What's the meaning of this statement regarding dual affine coordinate systems?

146 Views Asked by At

I'm reading An Elementary Introduction to Information Geometry by Frank Nielsen.

On page 18, he says:

Thus the information manifold is both $^F \nabla$-flat and $^F \nabla^\ast$-flat: This structure is called a dually flat manifold (DFM). In a DFM, we have two global affine coordinate systems $\theta(\cdot)$ and $\eta (\cdot)$ related by the Legendre–Fenchel transformation of a pair of potential functions $F$ and $F^\ast$. That is, $( M, F ) \equiv ( M, F^\ast )$, and the dual atlases are $\mathcal A = \{( M, θ ) \}$ and $\mathcal A^\ast = \{( M, \eta ) \}$.

...

On a Bregman manifold, the primal parallel transport of a vector does not change the contravariant vector components, and the dual parallel transport does not change the covariant vector components. Because the dual connections are flat, the dual parallel transports are path-independent.
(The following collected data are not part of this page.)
Simulation summary

## H-covered Ge(110), reaction H* + H* → H2(g) (recombinative desorption) at two top atoms that surface each other across a trough (Ge-H and Ge-H), surface supercell of 1.36 nm²
transition-state theory on r2SCAN+rVV10 results
remark: this method missed its lab check on barriers
log10 of the rate constant of crossing the barrier in s⁻¹ (300 °C): -0.5
log10 of the rate constant of crossing the barrier in s⁻¹ (400 °C): 1.8
log10 of the rate constant of crossing the barrier in s⁻¹ (500 °C): 3.5

## otherwise H-covered Si(001)-2×1, reaction GeCl4(g) → GeCl3* + Cl* (dissociative adsorption; GeCl3 goes to the Ge atom and Cl to the Si atom) at the two atoms of one dimer (bare Si and bare Ge), 2.36 nm² cell
transition-state theory on r2SCAN+rVV10 results
remark: this method missed its lab check on barriers
log10 of the rate constant of crossing the barrier in s⁻¹ (from the adsorbed state, 800 °C): 11.8
log10 of the rate constant of crossing the barrier in s⁻¹ (from the adsorbed state, 1000 °C): 11.9

## hydroxylated monoclinic HfO2(-111), with 2.3 terminal OH and 2.3 bridging OH per nm², reaction O-H* + O-Hf(C5H5)(NMe2)2* → (O)2Hf(C5H5)(NMe2)* + HNMe2 (later ligand exchange; following O-H* + HfCp(NMe2)3 → O-Hf(C5H5)(NMe2)2* + HNMe2; the grafted Hf is bonded to two O of the surface), 1.31 nm² cell
transition-state theory on HSE06-D3(BJ)//r2SCAN+rVV10 results
remark: r2SCAN+rVV10 missed its lab check on barriers; a higher saddle may lie on the way
log10 of the rate constant of crossing the barrier in s⁻¹ (100 °C): 2.4
log10 of the rate constant of crossing the barrier in s⁻¹ (200 °C): 4.8
log10 of the rate constant of crossing the barrier in s⁻¹ (300 °C): 6.3
log10 of the rate constant of crossing the barrier in s⁻¹ (400 °C): 7.4

## Si(111) with one H on each top Si atom, etch step (*Si)GeBr3 → *SiBr + GeBr2(g) (GeBr2 leaving), cell area 1.15 nm²
transition-state theory on r2SCAN+rVV10 results
remark: this method missed its lab check on barriers
log10 of the rate constant of crossing the barrier in s⁻¹ (25 °C): -5.4
log10 of the rate constant of crossing the barrier in s⁻¹ (250 °C): 2.4
log10 of the rate constant of crossing the barrier in s⁻¹ (600 °C): 6.6

## bixbyite In2O3(111) ALD starting surface with 3.4 bridging hydroxyls (OH) per nm², reaction O-H* + Si2Cl6 → O-Si(SiCl3)Cl2* + HCl (first ligand exchange; SiCl3 = trichlorosilyl), surface supercell of 1.78 nm²
transition-state theory on ωB97M-V//r2SCAN+rVV10 results
remark: r2SCAN+rVV10 missed its lab check on barriers; other bonds change too
log10 of the rate constant of crossing the barrier in s⁻¹ (from the adsorbed state, 100 °C): 4.9
log10 of the rate constant of crossing the barrier in s⁻¹ (from the adsorbed state, 200 °C): 6.4
log10 of the rate constant of crossing the barrier in s⁻¹ (from the adsorbed state, 300 °C): 7.4
log10 of the rate constant of crossing the barrier in s⁻¹ (from the adsorbed state, 400 °C): 8.0

## α-cristobalite SiO2(101) with 4.9 single Si-OH groups per nm², reaction O-H* + GaMe3 → O-GaMe2* + CH4 (first ligand exchange), surface supercell of 1.63 nm²
transition-state theory on ωB97M-V//r2SCAN+rVV10 results
remark: r2SCAN+rVV10 missed its lab check on barriers
log10 of the rate constant of crossing the barrier in s⁻¹ (from the adsorbed state, 300 °C): 6.0
log10 of the rate constant of crossing the barrier in s⁻¹ (from the adsorbed state, 400 °C): 7.1

## biaxially strained H-covered Si(001)-(2×1), ε = +3.0%, reaction C (second layer) + Si (top layer) → C (top layer) + Si (second layer) (direct exchange between the top two layers; the two bonded atoms swap places directly, with no adatom or vacancy to help), surface supercell of 2.51 nm²
transition-state theory on HSE06-D3(BJ)//r2SCAN+rVV10 results
remark: not checked against measurements; a spin crossing wasn't calculated; a structure isn't fully relaxed; its electronic state is in doubt
log10 of the rate constant of crossing the barrier in s⁻¹ (400 °C): -6.2
log10 of the rate constant of crossing the barrier in s⁻¹ (600 °C): -1.6
log10 of the rate constant of crossing the barrier in s⁻¹ (800 °C): 1.2
log10 of the rate constant of crossing the barrier in s⁻¹ (1000 °C): 3.1

## clean AlN(10-10), reaction Ge (adatom) + Al (top layer) → Ge (top layer) + Al (adatom) (an adatom's exchange into the top layer), 1.23 nm² cell
transition-state theory on ωB97M-V//r2SCAN+rVV10 results
remark: not checked against measurements
log10 of the rate constant of crossing the barrier in s⁻¹ (1100 °C): 3.2
log10 of the rate constant of crossing the barrier in s⁻¹ (1350 °C): 4.7
log10 of the rate constant of crossing the barrier in s⁻¹ (1600 °C): 5.8

## β-Si3N4(0001) with 6.0 Si-H and 6.0 NH per nm², etch step (*N)2(*NH)SiH + HF(g) + H2O(g) → (*N)2(*NH)SiF + H2(g) + H2O(g) (HF replacing H, with H2O as the proton's relay), cell area 1.50 nm²
transition-state theory on RPBE//r2SCAN+rVV10 results
remark: r2SCAN+rVV10 missed its lab check on barriers
log10 of the rate constant of crossing the barrier in s⁻¹ (from the adsorbed state, 25 °C): -16.7

## otherwise clean GaN(10-10), reaction C2H5* → H* + C2H4(g) (β-hydride elimination; the group's β H atom goes to a surface Ga atom that is two bonds from its site) at two bonded surface atoms (Ga-C2H5 and N-H), 1.32 nm² cell
transition-state theory on r2SCAN+rVV10 results
remark: not checked against measurements; the products lie above the transition state
log10 of the rate constant of crossing the barrier in s⁻¹ (700 °C): 5.9
log10 of the rate constant of crossing the barrier in s⁻¹ (900 °C): 7.2
log10 of the rate constant of crossing the barrier in s⁻¹ (1100 °C): 8.0

## otherwise H-covered Si0.75Ge0.25(001)-2×1, strained to the lattice of Si (−1.0%), reaction Cl* + H* → HCl(g) (recombinative desorption) at the two atoms of one dimer (Ge-Cl and Ge-H), 2.36 nm² cell
transition-state theory on HSE06-D3(BJ)//r2SCAN+rVV10 results
remark: r2SCAN+rVV10 missed its lab check on barriers; one random arrangement of the alloy; the products lie above the transition state
log10 of the rate constant of crossing the barrier in s⁻¹ (400 °C): -0.3
log10 of the rate constant of crossing the barrier in s⁻¹ (600 °C): 2.8
log10 of the rate constant of crossing the barrier in s⁻¹ (800 °C): 4.8
log10 of the rate constant of crossing the barrier in s⁻¹ (1000 °C): 6.1

## bare W(110) surface, reaction SiMe3* → SiMe2* + Me* (further dissociation; following SiMe3(NMe2) → SiMe3* + NMe2*; the grafted Si is bonded to three W of the surface), surface supercell of 1.13 nm²
transition-state theory on RPBE//r2SCAN+rVV10 results
remark: not checked against measurements
log10 of the rate constant of crossing the barrier in s⁻¹ (100 °C): 6.5
log10 of the rate constant of crossing the barrier in s⁻¹ (200 °C): 7.9
log10 of the rate constant of crossing the barrier in s⁻¹ (300 °C): 8.8
log10 of the rate constant of crossing the barrier in s⁻¹ (400 °C): 9.4

## otherwise adsorbate-free Al0.5Ga0.5As(110) surface, reaction H* + H* → H2(g) (recombinative desorption) at two bonded surface atoms (Ga-H and As-H), surface supercell of 1.36 nm²
transition-state theory on rev-vdW-DF2//r2SCAN+rVV10 results
remark: r2SCAN+rVV10 missed its lab check on barriers; a higher saddle may lie on the way; one random arrangement of the alloy
log10 of the rate constant of crossing the barrier in s⁻¹ (400 °C): 4.1
log10 of the rate constant of crossing the barrier in s⁻¹ (550 °C): 5.7
log10 of the rate constant of crossing the barrier in s⁻¹ (700 °C): 6.9

## GaSb(110) clean surface, reaction Sn (adatom) + Ga (top layer) → Sn (top layer) + Ga (adatom) (an adatom's exchange into the top layer), surface supercell of 1.58 nm²
transition-state theory on RPBE//r2SCAN+rVV10 results
remark: not checked against measurements
log10 of the rate constant of crossing the barrier in s⁻¹ (400 °C): 5.6
log10 of the rate constant of crossing the barrier in s⁻¹ (550 °C): 6.9
log10 of the rate constant of crossing the barrier in s⁻¹ (700 °C): 7.8

## bare Mo(110) surface, reaction W(CO)5* → W(CO)4* + CO* (further dissociation; following W(CO)6 → W(CO)5* + CO*; the grafted W is bonded to four Mo of the surface), surface supercell of 1.12 nm²
transition-state theory on rev-vdW-DF2//r2SCAN+rVV10 results
remark: not checked against measurements; the products lie above the transition state
log10 of the rate constant of crossing the barrier in s⁻¹ (from an intermediate, 100 °C): 7.0
log10 of the rate constant of crossing the barrier in s⁻¹ (from an intermediate, 200 °C): 8.4
log10 of the rate constant of crossing the barrier in s⁻¹ (from an intermediate, 300 °C): 9.2
log10 of the rate constant of crossing the barrier in s⁻¹ (from an intermediate, 400 °C): 9.8

## bare β-Ga2O3(010), ligand transfer O* + MoF6 → O-MoF5* + F*, which hands F to a top Ga atom (originally bonded to 3 O), 1.37 nm² cell
transition-state theory on r2SCAN+rVV10 results
remark: not checked against measurements; a surface atom is also pulled from its site; the surface is metastable, as it has a lower form
log10 of the rate constant of crossing the barrier in s⁻¹ (from the adsorbed state, 150 °C): 5.2
log10 of the rate constant of crossing the barrier in s⁻¹ (from the adsorbed state, 250 °C): 6.6
log10 of the rate constant of crossing the barrier in s⁻¹ (from the adsorbed state, 350 °C): 7.6

## α-Al2O3(0001), hydroxylated, 15.3 bridging OH groups/nm², reaction (O)2AlCl* + H2O → (O)2Al(OH)* + HCl (co-reactant's ligand exchange; following O-H* + AlCl3 → O-AlCl2* + HCl and then O-H* + O-AlCl2* → (O)2AlCl* + HCl; the grafted Al is bonded to two O and one OH of the surface), surface supercell of 1.37 nm²
transition-state theory on rev-vdW-DF2//r2SCAN+rVV10 results
remark: r2SCAN+rVV10 missed its lab check on barriers; the products lie above the transition state; the saddle may be that of another motion
log10 of the rate constant of crossing the barrier in s⁻¹ (from the adsorbed state, 300 °C): 8.5
log10 of the rate constant of crossing the barrier in s⁻¹ (from the adsorbed state, 400 °C): 9.0

## amorphous InGaZnO4 surface with an OH density of 6.9 nm⁻², reaction O-SnMe3* + H2O → O-SnMe2(OH)* + CH4 (co-reactant's ligand exchange; following O-H* + SnMe4 → O-SnMe3* + CH4; the grafted Sn is bonded to one O of the surface), surface supercell of 1.16 nm²
transition-state theory on r2SCAN+rVV10 results
remark: this method missed its lab check on barriers; a lower path may exist; one patch of a glass that a learned potential made
log10 of the rate constant of crossing the barrier in s⁻¹ (from the adsorbed state, 300 °C): -0.9
log10 of the rate constant of crossing the barrier in s⁻¹ (from the adsorbed state, 400 °C): 1.1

I'm trying to figure out what this means. Here are what I think are the relevant pieces I understand up to my point of confusion:

  • A manifold $M$ is $\nabla$-flat, for some connection $\nabla$, if the curvature tensor $R$ calculated from $\nabla$ has $R = 0$.
  • For a connection $\nabla$, we can find its conjugate connection $\nabla^\ast$ with respect to the metric $g$.
  • A "dually flat manifold" is therefore one where the curvature for both $\nabla$ and $\nabla^\ast$ is zero.
  • If we have a divergence $D: M \times M \rightarrow [0, \infty)$, then we can calculate a metric $^D g$ and connection $^D \nabla$ (and its dual $^{D^\ast} \nabla$) by differentiating $D$ in a specific way, giving us an information manifold $(M, ^D g, ^D \nabla, ^{D^\ast} \nabla)$ (which generally may not be flat).
  • Then, if we specifically use the Bregman divergence $B_F$ derived from a convex function $F(\theta)$ on $M$, and use this to calculate the metric $^F g$ and connection(s) $^F \nabla$, we find that the connection $^F \nabla = 0$, so it's a flat manifold, and the conjugate connection $^F \nabla^\ast = 0$ also, which makes it "dually flat".
  • Given the convex function $F(\theta)$, we can use a Legendre transformation to calculate the "dual potential function" $F^\ast (\eta) = \sup\limits_{\theta \in \Theta} \{ \theta^\top \eta - F(\theta) \}$
  • We can express the coordinates $\theta$ and $\eta$ in terms of each other via $\eta = \nabla F(\theta)$ and $\theta = \nabla F^\ast (\eta)$.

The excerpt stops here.